Subgenus Callitropa Motschulsky, 1865
Callitropa Motschulsky, 1865: 300 (type externum Say, 1823)
Blaptosoma partim Géhin, 1876: 45 (type laeve Dejean, 1826)
Aulacopterum partim Géhin, 1885: 34 (type viridisulcatum Chaudoir, 1853)
Paracalosoma Breuning, 1927: 120 (type palmeri Horn, 1875)
Paratropa Lapouge, 1929: 3 (type macrum LeConte, 1853)
According to Jeannel (1940), Camedula and Callitropa, that occupy Central America and southern United States, belong to a single phyletic line and are phylogenetically related to South American Castrida from which they differ in the chaetotaxy and in particular for having lost the brush on the male's mesotibiae.
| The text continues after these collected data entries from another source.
Simulation summary

Sc5Pd4Al [P4/mmm] by r²SCAN → nearest neighbours (Sc–Pd) 2.81 Å, nearest neighbours (Sc–Al) 2.94 Å
RbCuCl2F [I4/mcm] by r2SCAN+U → nearest neighbours (Cu–F) 1.94 Å, nearest neighbours (Cu–Cl) 2.25 Å, nearest neighbours (Rb–Cl) 3.30 Å
KHg2InF8 [P-1] by r²SCAN → nearest neighbours (In–F) 2.07 Å, nearest neighbours (Hg–F) 2.09 Å, nearest neighbours (K–F) 2.55 Å
C26H32N2NiO2S4 [P-1] by r2SCAN+rVV10 → nearest neighbours (H–C) 1.08 Å, nearest neighbours (C–O) 1.30 Å, nearest neighbours (C–C) 1.39 Å, nearest neighbours (N–C) 1.45 Å, nearest neighbours (C–S) 1.70 Å, nearest neighbours (Ni–S) 2.18 Å
Cu2PS4 [I-42m] by r²SCAN → nearest neighbours (P–S) 2.06 Å, nearest neighbours (Cu–S) 2.28 Å
AuSe4S2Br2 [P-1] by r2SCAN+rVV10 → nearest neighbours (Se–S) 2.20 Å, nearest neighbours (Au–Se) 2.53 Å, nearest neighbours (Au–Br) 2.62 Å
TiTaAl [Pnma] by r²SCAN → nearest neighbours (Ta–Al) 2.74 Å, nearest neighbours (Ti–Al) 2.75 Å
AgTi2Te4 [P2/m] by r2SCAN+rVV10 → nearest neighbours (Ti–Te) 2.76 Å, nearest neighbours (Ag–Te) 2.90 Å
TiFe2Ni [P4/mmm] by r²SCAN → nearest neighbours (Fe–Fe) 2.53 Å, nearest neighbours (Ti–Ni) 2.53 Å
Ba3Er2Cu2PtO10 [C2/m] by r²SCAN → nearest neighbours (Cu–O) 1.94 Å, nearest neighbours (Pt–O) 2.01 Å, nearest neighbours (Er–O) 2.23 Å, nearest neighbours (Ba–O) 2.50 Å
TaSn2 [Fddd] by r²SCAN → nearest neighbours (Ta–Ta) 2.84 Å, nearest neighbours (Ta–Sn) 2.87 Å
CsIrTe2 [R3m] by r2SCAN+rVV10 → nearest neighbours (Ir–Te) 2.70 Å, nearest neighbours (Cs–Te) 3.69 Å
PbYInCl6 [P-31c] by r2SCAN+rVV10 → nearest neighbours (Y–Cl) 2.64 Å, nearest neighbours (Pb–Cl) 2.89 Å, nearest neighbours (In–Cl) 3.14 Å
Sr2Pt6GaGe [C2/m] by r²SCAN → nearest neighbours (Pt–Ge) 2.48 Å, nearest neighbours (Pt–Ga) 2.53 Å, nearest neighbours (Sr–Pt) 3.15 Å
InPo [P6_3/mmc] by r2SCAN+rVV10 → nearest neighbours (In–In) 2.78 Å, nearest neighbours (In–Po) 2.93 Å
ThReB4 [Cmmm] by r²SCAN → nearest neighbours (B–B) 1.70 Å, nearest neighbours (Re–B) 2.34 Å, nearest neighbours (Th–B) 2.76 Å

DFT results

## SiTa (I4̄m2, tetragonal)
vdW-DF-cx results
remark: doubtful: it includes the strain energy of another functional's geometry
formation energy: 0.1 eV/atom

## Sr₂TiRuO₆ (P4/mbm, tetragonal), (001)-plane biaxial strain: +2%
PBE results
lattice constant a: 5.661 Å
lattice constant c: 7.875 Å
density: 5.528 g/cm³
mean distance to the nearest neighbour: 2.113 Å
shortest distance from Ru to its first shell of neighbours: 1.995 Å
longest distance from Ru to its first shell of neighbours: 2.029 Å

## Hg₅Se₂Te₃ (C2, monoclinic)
PBE+D3(BJ) results
calculated band gap: 0.0 eV

## As₂S₃ (C2/m, monoclinic)
MACE-MPA-0+D3(BJ) (machine-learned potential) results
shear modulus (Hill average): 12.67 GPa
Young's modulus (Hill average): 32.54 GPa
Poisson's ratio (Hill average): 0.284
experiment: As2S3 (amorphous): shear modulus = 6.24 GPa (glass, listed for glass transition range), Poisson's ratio = 0.295; As2S3 (amorphous, glass): Young's modulus = 15.8 GPa

## Ni₃S₄ (Fd3̄m, cubic), (001)-plane biaxial strain: -2.4%
WC results
density of states within about 0.4 eV of the Fermi level: 0.560 states/eV per atom

## Mg₃Au (P6₃/mmc, hexagonal)
PET-MAD-S 1.6 (machine-learned potential) results
volume: 19 Å³/atom
experiment: volume = 19.72 Å³/atom (diffraction)

## PrAuCd (P6₃/mmc, hexagonal)
PBE results
density of states within about 0.2 eV of the Fermi level: 1.954 states/eV per atom
spin polarisation near the Fermi level: 63.51 %
largest spin moment on one atom: 2.104 μB

## ScBi₂FeO₆ (R3, rhombohedral)
PBEsol results
remark: without LO-TO splitting
highest zone-center phonon frequency: 633 cm-1

## antifluorite Li₂Se
PBE results
lowest optical phonon at the zone centre (negative if imaginary): 272.9 cm⁻¹

## CdZnGa₄O₈ (F4̄3m, cubic)
vdW-DF-cx results
remark: doubtful
hole mass (harmonic mean over directions): 1.927 m_e

## CdNiO₂ (P3m1, trigonal)
MACE-MPA-0 (machine-learned potential) results
remark: doubtful: it relaxed to a cell whose proportions differ from the given one's by over 8%
lowest optical phonon at the zone centre (negative if imaginary): 75.66 cm⁻¹

## Al3As2Bi (P3m1)
PET-MAD-S 1.6 (machine-learned potential) results
volume: 26 Å³/atom

## In₂GaAlO₆ (R3, rhombohedral), +3% strain applied along the [0001] axis
PBE results
volume: 11 Å³/atom

## BaS₂ (Cmmm, orthorhombic)
LDA results
calculated band gap: 0.8 eV
experiment: BaS2 (C2/c): band gap = 2.72 eV (nanostructure, diffuse reflectance)

## Ga₆P₄SbAs (Pm, monoclinic)
PBEsol results
calculated smallest direct gap: 0.437 eV

## W₃Mo₃B₂P₂ (Amm2, orthorhombic), (001)-plane biaxial strain: +2%
SCAN results
calculated band gap: 0.0 eV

DFT results

## NbW<sub>2</sub>Mo<sub>9</sub> (Immm), -0.75% isotropic strain within the (010) plane
HSE06 results
electronic DOS in a window of about ±0.4 eV centered on the Fermi energy: 0.427 states/eV per atom
energy difference ΔE with respect to the unstrained lattice: 2.843 meV atom⁻¹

In the same lineage would also have evoluted the species of wingless mountain Calosoma, collected in the sub genera Carabomimus and Calopachys, that are limited to Mexico.
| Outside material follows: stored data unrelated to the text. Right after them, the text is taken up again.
Calculated properties

- AlC₄SiV₆ in No. 187: PET-MAD-S 1.6 (machine-learned potential) mean atomic volume 11 Å³/atom
- O₄SiTi in No. 65: WC mean atomic volume 9 Å³/atom
- Ba2ZnMoO6 in Fm-3m: GGA-PBEsol mean atomic volume 13 Å³/atom
- fcc Pd: GGA-PBE mean atomic volume 15 Å³/atom; vs experiment: volume 14.71 Å³/atom (diffraction)
- Mn₉NdSi₂ in No. 141: GGA-PBE mean atomic volume 13 Å³/atom
- Mo4S3Se3Te2 in Pm, -3% biaxial strain in the (001) plane: PBE+D3(BJ) mean atomic volume 19 Å³/atom
- N₂SnZr in No. 46: PET-OMAD-S (machine-learned potential) mean atomic volume 17 Å³/atom
- 6H-SiC in P63mc, +1% uniaxial strain along [11-20]: GFN1-xTB (tight binding) mean atomic volume 11 Å³/atom; vs experiment: unstrained SiC (6-layer polytype, P63mc): volume 10.36 Å³/atom (diffraction)
- Ge₂InSbTe₅ in No. 8: GGA-PBEsol mean atomic volume 29 Å³/atom
- SrZrO3 in R3m: PET-OMAD-S (machine-learned potential) mean atomic volume 14 Å³/atom; vs experiment: SrZrO3 (Pnma): volume 13.79 Å³/atom (diffraction)
- AlCdClS₂ in No. 10, external pressure of 3 GPa: r2SCAN meta-GGA mean atomic volume 22 Å³/atom
- Ge₂Si₂TiZr in No. 5, under biaxial strain of +2% in the (001) plane: PET-OMat-S (machine-learned potential) mean atomic volume 17 Å³/atom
Compound & Symmetry & Case & Functional & Remark & Result \\
\hline
roterbärite (CuPdBiSe3) & - & (010) surface, t_film = 11.9 Å & EV93 & - & IP 4.69 eV \\
AgPdZnSi2 & C2 & - & hybrid DFT (HSE06) & doubtful & energy of mixing ΔE_mix (reference states: Pd2ZnSi2 and Ag2ZnSi2, both in space group C2/m) 7.329 meV atom⁻¹ \\
Cu3Ag6Pd3Sn4 & Cm & - & GAM & doubtful: it includes the strain energy of another functional's geometry & energy of mixing ΔE_mix (reference states: Cu3Ag3Sn2 and Ag3Pd3Sn2, both in space group Pmm2) -13.17 meV atom⁻¹ \\
MgZrRh & P4/nmm & In atom occupying a Mg lattice site, substituted fraction x = 1/18 & TM & doubtful: it includes the strain energy of another functional's geometry & substitution energy -0.32 eV \\
TiNb10 & C2/m & (001) surface, t_film = 6.2 Å & r2SCAN+D3(BJ)-ATM & - & surface energy σ 2.81 J m⁻² \\
Cu2Al5 & I4/mmm & - & MACE-MPA-0 (machine-learned potential) & - & V/N 14.9 Å³ per atom \\
YbCuSb & P63mc & (11-20) surface, 8.9 Å film & rMS-RPBEl & 4f levels left out & IP 3.29 eV \\
Ti2Cu3Al & Cmmm & - & DFT (r2SCAN) & - & formation enthalpy -0.18 eV per atom \\
TaVIrCo2 & Cmmm & - & PET-OMat-S (machine-learned potential) & - & V/N 13.3 Å³ per atom \\
ZnTiF6 & Fm-3m & neutral Ti self-interstitial, supercell of 32 atoms & MVS & - & net spin magnetization integrated over the cell 4 μB; largest atomic spin magnetic moment 1.654 μB \\
Li7TaO6 & R3 & S atom occupying an O lattice site (6-fold site), substituted fraction x = 1/24 & DFT (PBEsol) & - & substitution energy 3.25 eV \\
RhNi3Ge4 & Pm & neutral Ge-site vacancy (site 1 of 4), supercell of 32 atoms & hybrid DFT (HSE06) & - & density of states within about 0.4 eV of the Fermi energy 0.284 states/eV per atom \\
Ir2InO6 & P-31m & neutral He at an interstitial site, supercell of 27 atoms & DFT (r2SCAN) & - & density of states within about 0.4 eV of the Fermi energy 0.459 states/eV per atom; spin polarisation of the electronic states near the Fermi level -40.54 %; net spin magnetization integrated over the cell 8.999 μB; largest atomic spin magnetic moment 0.734 μB \\
NiSnBi & - & (11-20) surface slab, thickness t ≈ 8 Å (ordered-cell indices) & HISS & - & computed band gap 0.00 eV \\
TaMo8 & I4/mmm & (110) surface, t_film = 20.0 Å & DFT (r2SCAN) & - & E_vac − E_F 4.54 eV \\
MgCd2Zn3S6 & Cm & neutral Zn-on-Cd antisite (site 1 of 2), supercell of 36 atoms & DFT (r2SCAN) & - & avg. 1NN radial relaxation around the defect (+ outward, − inward) -0.161 Å; displacement d_max of the most displaced host atom 0.167 Å \\
Ba2SrSeO6 & Fm-3m & - & mBEEF & - & computed smallest valence-to-conduction band gap at the same k-point 3.543 eV \\
FeGe5N6O3 & P1 & close pair & DFT (r2SCAN) & - & net spin magnetization integrated over the cell 8 μB; largest atomic spin magnetic moment 3.228 μB; pair interaction energy (negative = attractive) -0.385 eV \\
GaS & R-3m & Ge atom occupying a Ga lattice site, substituted fraction x = 1/14 & r2SCAN+rVV10 & doubtful: it includes the strain energy of another functional's geometry & substitution energy 2.28 eV \\
AuCuSn2 & P-1 & In substituting for Au (site 1 of 2), 1 in 6 & DFT (r2SCAN) & - & substitution energy 0.82 eV \\
Y2AuIn8 & Cmmm & neutral Au-on-Y antisite, 33-atom cell, from the pure elements & MACE-MPA-0 (machine-learned potential) & - & defect formation energy 1.74 eV \\
In2PBi & I-42d & - & vdW-DF-C09 & doubtful: the k-points may have missed a band edge, or a crossing of bands & computed E_LUMO − E_HOMO 0.037 eV \\
Mg2Ni3In3 & P6_3/mcm & neutral H at an interstitial site, supercell of 32 atoms & hybrid DFT (HSE06) & - & density of states within about 0.4 eV of the Fermi energy 0.240 states/eV per atom \\
PtPS & P2_13 & - & DFT (PBEsol) & - & lowest optical-branch frequency at the BZ center (negative for an imaginary mode) 97.02 cm⁻¹ \\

Inside this phyletic line, the species belonging to the subgenus Callitropa are characterized by the pronotum with arcuate sides, well developed rear lobes, and widely rounded basal angles. The humerus of elytra is smooth, without teeth (except C. haydeni).
The subgenus Callitropa (which, according to Jeannel, was a distinct genus) includes winged, brachypterous and apterous species, living in United States and Mexico. The winged species are externum, macrum and protractum, that previously formed the subgenus Callitropa s. str. palmeri is a brachypterous species that is exclusive to Isla Guadalupe, off the coast of Baja California, and that was previously attributed to a separate subgenus (Paracalosoma). The apterous species, exclusive of Mexico, are: anthracinum, atrovirens, laeve, porosifrons, viridisulcatum, collected by Jeannel in the subgenus Blaptosoma, and haydeni that Jeannel included in Camedula because of the character of serrate elytral margin near the humerus.